12:00am | & Lifestyle

‘Belt up’ or you could face a fine. That was the new warning to motorists in the UK after it became compulsory for drivers and front seat passengers to wear a seatbelt 37 years ago today.

The new legislation came into force from midnight on January 31st, 1983, with most UK police forces adopting a ‘softly softly’ approach – beginning by cautioning offending motorists at first rather than fining them. However, the new laws would be more strictly enforced for professional drivers, such as bus and lorry drivers, who were expected to comply with the rules as part of their job.

Almost four decades on it is second nature for the vast majority of drivers to automatically ‘buckle up’ as soon as they get in a vehicle, but in 1983 the new law was controversial and resisted by many as an attack on civil liberties! The row over making front seatbelts compulsory had rumbled on for 15 years, with no fewer than 11 previous attempts to make it law.

Despite accusations of the Government acting as a ‘nanny state’ by forcing people to wear seatbelts, the real motivation for the new law was to improve road safety and cut the number of deaths in road accidents.
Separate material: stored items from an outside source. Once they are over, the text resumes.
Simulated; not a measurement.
{"fragment": "NiCp", "formula": "NiC5H5", "abbreviations": {"Cp": "cyclopentadienyl, C5H5"}, "face": "δ-Ni₂Si(100)", "about": "Part of a network of reactions for the thermal atomic layer deposition of Ni2Si on itself. The slab was cut from the crystal at rev-vdW-DF2's lattice (a = 5.016, b = 3.715, c = 7.040 Å), and is 6.9 Å thick, with its lowest 44% of atoms held and Ni outermost. In rev-vdW-DF2 it had the lowest surface energy, by only 1 to 3%, of 57 endings of 9 low-index faces that aren't polar, each in its smallest cell, at chemical potentials midway between those of the film's equilibria with its two neighbouring solids. In rev-vdW-DF2's tests of this slab with Cl, CO and an adatom, a finer k-mesh than the energies' moved an energy of adsorption by up to 0.007 eV (0.5%), a wider cell (where the site was the same) by 0.009 eV (0.7%), and more held layers by 0.07 eV (5.0%), where the percentages are of those energies' mean size. The film is taken to be this form of the crystal, though it may grow in another, or be amorphous.", "method": "Plane-wave PAW DFT. rev-vdW-DF2 made the structures and vibrations, from starts that learned potentials proposed, and r²SCAN+rVV10, optB88-vdW and RPBE are single points on those structures. optB88-vdW is close kin to rev-vdW-DF2, so their agreement shows little, and RPBE has no dispersion, so it binds large fragments too weakly. A star marks what is adsorbed. Each fragment is alone in its cell on a clean face, where a film that grows is crowded and rough. Energies are electronic, with no zero-point energy unless they say so. The slab is Ni48Si24, with its lowest 32 atoms held, in a cell of 1.05 nm² by 22.5 Å, with a dipole correction. Its k-mesh is 2×2 shifted for structures and 3×3 for energies, which are extrapolated from a Gaussian smearing of 0.2 eV. Each energy had a search for lower electronic states. rev-vdW-DF2's also tested for a magnet, and the other methods have spin only where it found one. Free molecules and solids were relaxed in rev-vdW-DF2 too, in cells and meshes of their own, and each method has one cutoff for them and the slab. Atoms count as bonded within 1.22 times the sum of their covalent radii plus 0.1 Å, and hollows of different stacking aren't told apart.", "search": "The learned potential PET-MAD relaxed 112 starts, which were made by docking it at random sites. It then tried 96 changes to the lowest. Another learned potential relaxed 144 more starts. DFT relaxed 4 of the proposed structures.", "known_errors": ["Against 9 binding energies of H, O and small molecules on Ru, Rh and Ir, derived from measurements, the mean absolute error was 0.33 eV (29% of the mean size) in rev-vdW-DF2, 0.49 (43%) in r²SCAN+rVV10, 0.33 (29%) in optB88-vdW and 0.29 (25%) in RPBE. In rev-vdW-DF2, all of them were too strong. RPBE's error is mostly that of NH₃ and two alkanes, which it binds too weakly or not at all. In rev-vdW-DF2, 7 differences between them of over 0.2 eV (0.61 on average) were 25% off, and 100% had the right sign. So rev-vdW-DF2 missed our pass mark (0.2 eV and 25%, with differences under 50% off and 85% right in sign). Trends between faces are barely tested. No measured case had a halogen, a precursor or a large ligand, or was on Mo or a compound.", "In all 26 whole reactions that were checked against tabulated enthalpies (of metal halides, carbonyls and RuO₄), all four methods put the way from the gaseous precursor to the film too far uphill, by a mean 1.6 to 1.9 eV a molecule (47% to 57% of the mean size). Their spread doesn't show this error, and how it's shared among the steps is unknown.", "A random 75 early fragments were searched again, about three times as hard and from another seed. In rev-vdW-DF2 that found a state over 0.1 eV lower (3% of a mean formation energy) in 6 of them, by at most 0.8 eV. The larger ones among them had had about 50 to 65 starts on PET-MAD, where later ones have 112."], "formation_energy_eV": {"reaction": "Ni(solid) + 5 CH4(g) → Ni(Cp)* + 7.5 H2(g)", "rev-vdW-DF2": 4.21, "r²SCAN+rVV10": 4.84, "optB88-vdW": 4.26, "RPBE": 5.76, "range": "1.55 eV, 33% of their mean size (0.63 eV without RPBE)", "signs": "agree"}, "in_rev-vdW-DF2": {"bonded": "Ni to 4 Ni and 2 Si; C to 1 Ni (×3)", "bonds_to_the_slab_Å": {"Ni1–Si(s)": [2.28, 2.29], "Ni1–Ni(s)": [2.43, 2.68, 2.69, 2.71], "C2–Ni(s)": [2.19], "C4–Ni(s)": [2.14], "C10–Ni(s)": [2.06]}, "own_bonds_Å": {"C2–C4": 1.41, "Ni1–C6": 2.11, "C4–C6": 1.48, "Ni1–C8": 2.15, "C6–C8": 1.42, "C2–C10": 1.47, "C8–C10": 1.47}, "bader_charge_e": -0.31, "bader_charges_e": {"Ni1": 0.02, "C2": -0.11, "C4": -0.12, "C6": -0.13, "C8": -0.12, "C10": -0.14}, "work_function_eV": {"clean": 4.95, "with_it": 4.42}, "d_band_centre_of_the_bonded_atoms_when_clean_eV": -1.58, "largest_move_of_a_slab_atom_Å": 0.26, "wavenumbers_cm-1": "77 114 126 162 185 190 259 291 331 561 573 668 699 713 770 774 836 847 925 955 979 1030 1049 1216 1251 1308 1347 1390 2999 3079 3090 3096 3106", "poses_and_their_eV_above_it_on_the_structures_mesh": [["Ni to 4 Ni and 2 Si; C to 1 Ni (×3)", 0.0], ["Ni to 4 Ni and 2 Si; C to 1 Ni (×4)", 0.09], ["Ni to 4 Ni and 2 Si; C to 1 Ni (×2); C to 2 Ni (×2)", 0.11], ["Ni to 3 Ni and 3 Si; C to 1 Ni (×3)", 0.26]], "structure_Å": "Ni1 0.00 0.00 0.43; C2 2.57 1.92 1.93; H3 3.43 2.56 2.12; C4 2.54 0.52 2.08; H5 3.38 -0.10 2.42; C6 1.13 0.10 2.21; H7 0.83 -0.85 2.65; C8 0.33 1.26 2.13; H9 -0.70 1.35 2.49; C10 1.19 2.44 1.89; H11 0.97 3.37 2.43; Ni(s) -0.39 -0.40 -1.93; Ni(s) 1.30 1.39 -1.45; Si(s) -0.90 1.79 -0.68; Si(s) 1.83 -0.77 -0.68; Ni(s) -2.48 0.11 -0.65; Ni(s) 0.24 -2.45 -0.65; Ni(s) 3.26 0.93 0.10; Ni(s) 0.74 3.28 0.07"}, "run_times": ["a search for a fragment's poses with the learned potential PET-MAD (83 atoms): 595 s on 16 vCPUs (AMD EPYC).", "relaxations with a learned potential, and not DFT (83 atoms): 23 s on one shared H100.", "rev-vdW-DF2 relaxation of a slab, 5 runs (72 to 83 atoms): 23 to 157 s each on 16 vCPUs (AMD EPYC, Intel Xeon).", "rev-vdW-DF2 single point on a slab, with a search for lower electronic states, 4 runs (72 to 83 atoms): 21 to 341 s each on 16 vCPUs (AMD EPYC).", "r²SCAN+rVV10 single point on a slab, with a search for lower electronic states, 2 runs (72 to 83 atoms): 89 to 124 s each on 16 vCPUs (AMD EPYC).", "optB88-vdW single point on a slab, with a search for lower electronic states, 2 runs (72 to 83 atoms): 32 to 47 s each on 16 vCPUs (AMD EPYC).", "RPBE single point on a slab, with a search for lower electronic states, 2 runs (72 to 83 atoms): 26 to 38 s each on 16 vCPUs (AMD EPYC).", "rev-vdW-DF2 force constants of an adsorbate by finite differences in the DFT code, 2 runs (83 atoms): 358 to 645 s each on 16 vCPUs (AMD EPYC, Intel Xeon)."]}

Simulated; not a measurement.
{"formula": "YRhIr", "space_group": "Imma", "property": "optical response and colour of a metal", "method": {"name": "r²SCAN", "program": "dft", "known_error": "In our tests on 21 metals, its reflectance near 633 nm missed the measured one by 4 percentage points in the median, but by 19 to 28 in copper, TiN and AuAl₂, and in an earlier test by 38 in VN."}, "notes": ["The spectrum is that of independent particles, without local fields or spin–orbit coupling. The free electrons' damping isn't calculated, but taken as 0.1 eV. The transitions between bands are smeared by 0.1 eV, and their lifetimes, which would smooth peaks and dips, are left out.", "A reflectance is a flat surface's at normal incidence, and the colour is that of its mirror reflection in daylight. They and ε are means over polarisations. The film is free-standing and has that mean ε, and the sunlight is AM1.5G. The sphere is far smaller than the wavelength, and a value for a range is a mean over photon energy.", "The lowest plasmon is taken as the first energy at which ε₁ rises through zero with an ε₂ under 2, or under 5 if that zero is sharp. The strongest peak of energy loss can lie far higher. Over 8 eV ε₁ often grazes zero, so the plasmon can be many eV wide, and another zero could have counted. Its energy hasn't been tested against measurement."], "values": {"unscreened_plasma_energy_of_free_electrons_eV": 3.08, "polarisation_of_plasmon_and_onset": "none, as they are those of the mean ε", "lowest_plasmon_eV": 10.22, "interband_onset_eV": null, "reflectance_percent": {"450 nm": 64, "550 nm": 64, "633 nm": 69, "650 nm": 69}, "permittivity_at_633_nm": {"ε1": -13, "ε2": 34}, "interband_ε2": {"0.5 eV": 84, "0.75 eV": 71, "1 eV": 58, "1.25 eV": 53, "1.5 eV": 46, "2 eV": 32, "3 eV": 15, "5 eV": 7.0}, "plasmonic_quality_−ε1/ε2_at_633_nm": 0.39, "colour_CIELAB": {"L*": 85, "a*": 3, "b*": 1, "C*": 3}, "sunlight_absorbed_by_an_opaque_piece_percent": 33, "daylight_through_a_10_nm_film_percent": 16, "width_of_hyperbolic_range_eV": 0.0, "absorption_of_a_small_sphere_in_water_um2_per_um3": {"400 to 700 nm": 12, "700 to 1350 nm": 2.9}, "mean_interband_ε2_from_800_to_2500_nm": 61}, "structure": {"cell": {"a": 5.313, "b": 5.303, "c": 7.538}, "sites": [["Y", "4e", 0, 0.25, 0.6239], ["Rh", "4a", 0, 0, 0], ["Ir", "4c", 0.25, 0.25, 0.25]], "relaxed_in": "r²SCAN", "starting_structure": "a calculated one from the Alexandria database"}, "ground_state": {"method": "r²SCAN", "program": "dft", "energy_above_hull_meV_per_atom": 0, "magnetic_order": "none"}, "notes_on_the_results": {"notes": ["The free electrons' plasma energy is 3.08 eV (3.1 along a, 3.0 along b and 3.0 along c). The mean ε₁ first rises through zero at 0.40 eV, but with an ε₂ of 105 that is too damped to count as a plasmon. The lowest zero that is sharp, or has little loss, is the plasmon at 10.22 eV.", "The mean ε₂ of the transitions between bands is already over 1 at 0.3 eV, the lowest energy that is looked at, so no onset is given. A clear window, in which it stays under 1 just above the plasmon, is looked for only where the plasmon lies under 5 eV.", "At 633 nm, depending on the polarisation, it reflects 68% along a, 70% along b and 69% along c, a contrast of 2 points.", "The absorption of a small sphere of it in water has no strong, clear peak between 0.5 and 5 eV, but rises to 71 μm² per μm³ by 5 eV. The sphere's plasmon needs ε₁ near −3.5 and a small ε₂.", "From 0.95 eV to 1.52 eV, ε₁ is negative for one polarisation and positive for another, and that is the widest of several such stretches. But to count as hyperbolic it has to be larger in size than ε₂ in both, and no such range is 0.05 eV wide. Within that stretch it comes nearest at 1.29 eV, where ε is −3.4 + 51i along a, 3.6 + 53i along b and −1.7 + 50i along c."]}, "run_times": {"this_property": ["r²SCAN single point with independent-particle optics (6 atoms, 8×8×8 k-mesh, 108 bands, k·p interpolation between the k-points): 83 s on 4 vCPUs (AMD EPYC)."]}}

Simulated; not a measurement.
{"formula": "Cs2RbInSb2", "space_group": "Ibam", "property": "relaxed structure and formation energy", "method": {"name": "r²SCAN+rVV10", "program": "dft"}, "notes": ["The values with spin–orbit coupling rest on a further run, with no atom moved. All the others leave it out.", "The hull is built from a list of measured and predicted phases of these elements, in the same method. Most of those were relaxed by a learned potential and then loosely by DFT, which in a few left the potential's cell as it was.", "The formation energy is relative to bcc Cs, bcc Rb, fcc In and rhombohedral Sb.", "Our list of phases has no other structure of this formula, so none was compared.", "Without spin–orbit coupling, a narrow gap in r²SCAN+rVV10 of a compound of Sb, Te, Hg or Tl can be too wide as well as too narrow."], "values": {"formation_energy_eV_per_atom": -0.612, "energy_above_hull_meV_per_atom": 0, "cohesive_energy_eV_per_atom": 2.38, "band_gap_eV": 1.05, "gap_is_direct": false, "least_direct_gap_eV": 1.09, "density_g_per_cm3": 4.47, "volume_Å3_per_atom": 43.92, "magnetic_order": "none", "formation_energy_with_spin_orbit_eV_per_atom": -0.614, "band_gap_with_spin_orbit_eV": 1.0, "least_direct_gap_with_spin_orbit_eV": 1.07, "dimensions_of_bonding": 3, "is_polar": false, "nearest_neighbours_Å": {"In–Sb": 2.93, "Rb–Sb": 3.6, "Cs–Sb": 3.77}, "neighbours": {"Cs": "5 Sb at 3.77 to 4.44 Å, 2 In at 3.95 Å, 2 Rb at 4.05 Å and 2 Cs at 4.62 Å [1 more Sb at 4.97 Å]", "Rb": "4 Sb at 3.60 Å, 2 Rb at 3.80 Å and 4 Cs at 4.05 Å", "In": "4 Sb at 2.93 Å, 2 In at 3.80 Å and 4 Cs at 3.95 Å", "Sb": "2 In at 2.93 Å (81° apart), 2 Rb at 3.60 Å and 4 Cs (1 at 3.77, 1 at 3.92 and 2 at 4.02 Å) [1 more Cs at 4.44 Å]"}, "lowest_mixture_of_other_formulas": [{"formula": "Rb7In2Sb5", "space_group": "P2_1/m", "share_of_atoms": 0.333, "formation_energy_eV_per_atom": -0.567, "structure_is_by_analogy": true}, {"formula": "Cs3InSb2", "space_group": "Ibam", "share_of_atoms": 0.286, "formation_energy_eV_per_atom": -0.61, "structure_is_from": "OQMD"}, {"formula": "Cs6InSb3", "space_group": "P2_1/m", "share_of_atoms": 0.238, "formation_energy_eV_per_atom": -0.642, "structure_is_by_analogy": true}, {"formula": "CsInSb", "space_group": "C2/m", "share_of_atoms": 0.143, "formation_energy_eV_per_atom": -0.545, "structure_is_by_analogy": true}], "energy_above_that_mixture_meV_per_atom": -18}, "structure": {"cell": {"a": 8.365, "b": 16.575, "c": 7.602}, "sites": [["Cs", "8j", 0.2383, 0.3291, 0], ["Rb", "4a", 0, 0, 0.25], ["In", "4b", 0.5, 0, 0.25], ["Sb", "8j", 0.1872, 0.5955, 0]], "relaxed_in": "r²SCAN+rVV10", "before_relaxation": {"source": "a calculated one from the Alexandria database", "space_group": "Ibam", "cell": {"a": 8.71, "b": 16.775, "c": 7.754}, "sites": [["Cs", "8j", 0.2157, 0.3267, 0], ["Rb", "4a", 0, 0, 0.25], ["In", "4b", 0.5, 0, 0.25], ["Sb", "8j", 0.1881, 0.5924, 0]]}}, "notes_on_the_results": {"notes": ["DFT reaches this structure both by itself and after a learned potential has taken the relaxation's first steps. No distortion of lower symmetry was looked for, except any that an order of spins or orbitals brings, so the crystal may be unstable against one.", "The relaxed crystal is itself among the listed phases, one from Alexandria.", "No moments survive from a start with parallel spins.", "The band gap is indirect, from a point near k = (0, 0.5, 0) to Γ. At their nearest, the two edges' k-points lie 0.19 Å⁻¹ apart. The least direct gap lies at Γ. Here k is in the reciprocal axes of the conventional cell."], "on_the_method": {"known_error": "On compounds with a large volume per atom in our tests, it missed measured formation enthalpies by 0.06 eV per atom and volumes by 1.7% on average. Its competing phases and elements may have used any of our builds. Put on one zero, their energies agreed within 0.13 meV per atom in nine of ten, but about one magnetic run in fifty ended in another state."}}, "run_times": {"relaxation_and_ground_state": ["The learned potential PET-MAD, first guess at the structure, which DFT may not use (12 atoms): 11 s on 4 vCPUs (AMD EPYC).", "r²SCAN+rVV10 single point, 3 runs (12 atoms, 16 k-points): from 11 s to 19 s (spin-polarised) on 4 vCPUs (Intel Xeon), summing to 48 s.", "r²SCAN+rVV10 relaxation, 2 runs (12 atoms, 16 k-points): 27 s (5 steps) and 31 s (7 steps) on 4 vCPUs (Intel Xeon).", "r²SCAN+rVV10 relaxation (12 atoms, 75 k-points, 2 steps): 5 s on 16 vCPUs (Intel Xeon).", "r²SCAN+rVV10 single point with band energies (12 atoms, 16 k-points, bands at 33 k-points): 13 s on 16 vCPUs (Intel Xeon).", "r²SCAN+rVV10 single point with band energies (12 atoms, 16 k-points, bands at 12 k-points): 18 s on 4 vCPUs (Intel Xeon).", "r²SCAN+rVV10+SOC single point with band energies (12 atoms, 16 k-points, bands at 11 k-points): 14 s on 16 vCPUs (AMD EPYC).", "Together these used 18 vCPU-minutes."]}}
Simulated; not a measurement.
{"formula": "SnS2", "space_group": "P-3m1", "property": "relaxed structure and ground state", "method": {"name": "B3LYP", "program": "dft", "in_general": "The crystal is relaxed with density functional theory in a plane-wave PAW code, using B3LYP, a hybrid functional that was fitted to molecules, with a fifth of exact exchange, with spin. DFT starts from a learned potential's guess (PET-MAD or PET-OMat) where that lies near the starting structure, and from the starting structure too where the guess goes far. A few collinear magnetic orders are tried wherever a moment survives, and the relaxation keeps the starting symmetry unless such an order lowers it. All this is at 0 K, for perfectly ordered crystals, without zero-point energy, spin–orbit coupling, a Hubbard U or long-range dispersion forces. Here r²SCAN relaxes each crystal first and searches its magnetic orders. B3LYP then relaxes it again on a coarser k-mesh, and its energy is corrected to the usual mesh by the change that r²SCAN shows between the two. In HSE06, where we tested it, that leaves an error of about 2 meV per atom in an insulator, and up to 20 in a metal. Where both functionals give a crystal no moments and a gap of over 0.15 eV, and r²SCAN shows that the coarser mesh displaces its structure, that is corrected in the same way."}, "caution": "Some of these results are doubtful; see the notes after them.", "values": {"volume_Å3_per_atom": 35.67, "density_g_per_cm3": 2.84, "formation_energy_eV_per_atom": -0.345, "band_gap_eV": 2.77, "least_direct_gap_eV": 2.99, "magnetic_order": "none"}, "structure": {"cell": {"a": 3.74, "c": 8.835}, "sites": [["Sn", "1a", 0, 0, 0], ["S", "2d", "1/3", "2/3", 0.1643]], "relaxed_in": "B3LYP", "starting_structure": "a measured one from the Crystallography Open Database", "before_relaxation": {"space_group": "P-3m1", "cell": {"a": 3.646, "c": 5.893}, "sites": [["Sn", "1a", 0, 0, 0], ["S", "2d", "1/3", "2/3", 0.2473]]}}, "measured": ["Measured at 294 K: a = 3.646 Å and c = 5.893 Å (Dalton transactions, 2016; COD 7038079). The relaxed volume is 57.8% larger. In the measured cell, the relaxed fractional coordinates put every atom within 0.49 Å of its measured place."], "notes_on_the_results": {"notes": ["Relaxed SnS₂: space group P-3m1, 3 atoms in the primitive cell, 35.67 Å³ per atom, 2.84 g/cm³", "Neighbours: Sn has 6 S at 2.60 Å [SnS₆ octahedron]. S has 3 Sn at 2.60 Å. The shortest Sn–Sn distance is 3.74 Å.", "The strongest bonds, judged by their lengths, form layers, and the shortest contact between those is S–S at 6.31 Å.", "Formation energy: −0.345 eV per atom, from grey Sn (space group Fd-3m) and orthorhombic S₈ (space group Fddd).", "Magnetism: no moments.", "r²SCAN had relaxed the crystal to 24.44 Å³ per atom.", "Band gap (B3LYP): 2.77 eV, indirect, from a point near k = (0.15, 0, 0.07) to L. The least direct gap is 2.99 eV, at L. On this structure r²SCAN's gap is 1.95 eV, and its least direct gap is 2.15 eV. Here k is in the reciprocal axes of the conventional cell."], "on_the_method": {"caveats": ["Its layers, chains or molecules are all but unbound in this functional, so its volume probably depends on where the relaxation stopped."]}}, "run_times": {"this_calculation": ["The learned potential PET-MAD, first guess at the structure, which DFT may not use (3 atoms): 9 s on 4 vCPUs (Intel Xeon).", "r²SCAN single point, 3 runs (3 atoms): from 1 s (75 k-points) to 4 s (144 k-points, spin-polarised) on 4 vCPUs (Intel Xeon), summing to 8 s.", "r²SCAN relaxation, 2 runs (3 atoms): 8 s (144 k-points, 10 steps) and 10 s (600 k-points, 6 steps) on 4 vCPUs (Intel Xeon).", "B3LYP relaxation, 2 runs (3 atoms, 75 k-points): 13 s (2 steps) and 71 s (21 steps) on 16 vCPUs (Intel Xeon).", "r²SCAN single point with band energies, 3 runs (3 atoms, 108 k-points): from 2 s (bands at 15 k-points) to 9 s (bands at 38 k-points) on 4 vCPUs (Intel Xeon), summing to 14 s.", "B3LYP single point with band energies (3 atoms, 108 k-points, bands at 3 k-points): 9 s on 16 vCPUs (Intel Xeon).", "Together these used 28 vCPU-minutes."]}}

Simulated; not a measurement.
{"step": "MoOCl4* + BH2* → MoOCl3* + BH2Cl*", "face": "Mo(321)", "about": "Part of a network of reactions for the thermal atomic layer deposition of Mo on itself. The slab was cut from the crystal at rev-vdW-DF2's lattice (a = 3.149 Å), and is 8.2 Å thick, with its lowest 45% of atoms held. It has narrow (110) terraces, between close-packed steps. In rev-vdW-DF2's tests of this slab with Cl, CO and an adatom, a finer k-mesh than the energies' moved an energy of adsorption by up to 0.02 eV (0.9%), a wider cell (where the site was the same) by 0.010 eV (0.5%), and more held layers by 0.007 eV (0.4%), where the percentages are of those energies' mean size.", "method": "Plane-wave PAW DFT in our DFT code. rev-vdW-DF2 made the structures and vibrations, from starts that learned potentials proposed, and r²SCAN+rVV10, optB88-vdW and RPBE are single points on those structures. optB88-vdW is close kin to rev-vdW-DF2, so their agreement shows little, and RPBE has no dispersion, so it binds large fragments too weakly. A star marks what is adsorbed. Each fragment is alone in its cell on a clean face, where a film that grows is crowded and rough. Energies are electronic, with no zero-point energy unless they say so. The slab is Mo66, with its lowest 30 atoms held, in a cell of 1.11 nm² by 25 Å, with a dipole correction. Its k-mesh is 2×2 shifted for structures and 3×3 for energies, which are extrapolated from a Gaussian smearing of 0.2 eV. Each energy had a search for lower electronic states. rev-vdW-DF2's also tested for a magnet, and the other methods have spin only where it found one. Reactants and products are each at their lowest found, and apart, from runs that aren't among those timed here. For a metal complex that any cycle doses, a whole silane, H2, O2, O3 and N2O, that is only among the forms in which it lands from the gas.", "search": "The learned potential PET-MAD began 36 scans and 80 guesses with the bonds half made, and refined the lowest.", "known_errors": ["Against 9 binding energies of H, O and small molecules on Ru, Rh and Ir, derived from measurements, the mean absolute error was 0.33 eV (29% of the mean size) in rev-vdW-DF2, 0.49 (43%) in r²SCAN+rVV10, 0.33 (29%) in optB88-vdW and 0.29 (25%) in RPBE. In rev-vdW-DF2, all of them were too strong. RPBE's error is mostly that of NH₃ and two alkanes, which it binds too weakly or not at all. In rev-vdW-DF2, 7 differences between them of over 0.2 eV (0.61 on average) were 25% off, and 100% had the right sign. So rev-vdW-DF2 missed our pass mark (0.2 eV and 25%, with differences under 50% off and 85% right in sign). Trends between faces are barely tested. No measured case had a halogen, a precursor or a large ligand, or was on Mo or a compound.", "In all 26 whole reactions that were checked against tabulated enthalpies (of metal halides, carbonyls and RuO₄), all four methods put the way from the gaseous precursor to the film too far uphill, by a mean 1.6 to 1.9 eV a molecule (47% to 57% of the mean size). Their spread doesn't show this error, and how it's shared among the steps is unknown.", "A random 162 steps were searched again on PET-MAD alone, about three times as hard and from another seed. In rev-vdW-DF2 its top was over 0.1 eV lower (about 14% of a typical barrier) in 24, and that much higher in 11. Only 10 of the lower ones were converged saddles that lead to the products, and those were at most 0.5 eV lower.", "As a test of the program alone, VASP made r²SCAN+rVV10 single points on the same structures for 83 steps of smaller fragments without spin. Its barriers differed from our DFT code's by a mean 0.003 eV (0.5% of their mean size), and by at most 0.01."], "outcome": "Its barrier is unknown, which doesn't show that the step is slow. The search with the potential found no path from these reactants to these products.", "reaction_energy_eV": {"rev-vdW-DF2": -0.08, "r²SCAN+rVV10": -0.1, "optB88-vdW": -0.12, "RPBE": -0.26, "range": "0.18 eV, 129% of their mean size (0.04 eV without RPBE)", "signs": "agree"}, "run_times": ["a search for a fragment's poses with the learned potential PET-MAD (72 atoms): 441 s on 16 vCPUs (AMD EPYC).", "a search for a step's saddles with the learned potential PET-MAD (75 atoms): 1,919 s on 16 vCPUs (Intel Xeon)."]}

The Department of Transport said 30,000 people a year were killed or seriously injured in road accidents in the UK. It estimated the new law could save a thousand lives per year.

Front seatbelts had been fitted as standard in cars for many years and their lifesaving benefits were promoted in a series of high-profile TV publicity campaigns throughout the 1960s and ’70s. Perhaps the best remembered featured the now deceased and disgraced celebrity Jimmy Saville and the catchy slogan “Clunk click, every trip”. Yet research in 1983 estimated that 60% of drivers still routinely chose not to wear their seatbelt.

The new law to make wearing a seatbelt mandatory was also highly publicised, so that drivers couldn’t claim ignorance of it if pulled over by the police. The Government also advised people to make sure their seatbelts were correctly adjusted and positioned so they would work properly in the event of a crash.

Junior Transport Minister Linda Chalker acknowledged some resistance to the change, telling reporters: “Nobody likes being told to do something when they haven’t seen for themselves the sense of it.”

But she dismissed claims by opponents of the new law that some people could suffer worse injuries from wearing a seatbelt than they would without one. She said the likelihood of that was extremely small compared to the obvious safety benefits of wearing a properly adjusted seatbelt.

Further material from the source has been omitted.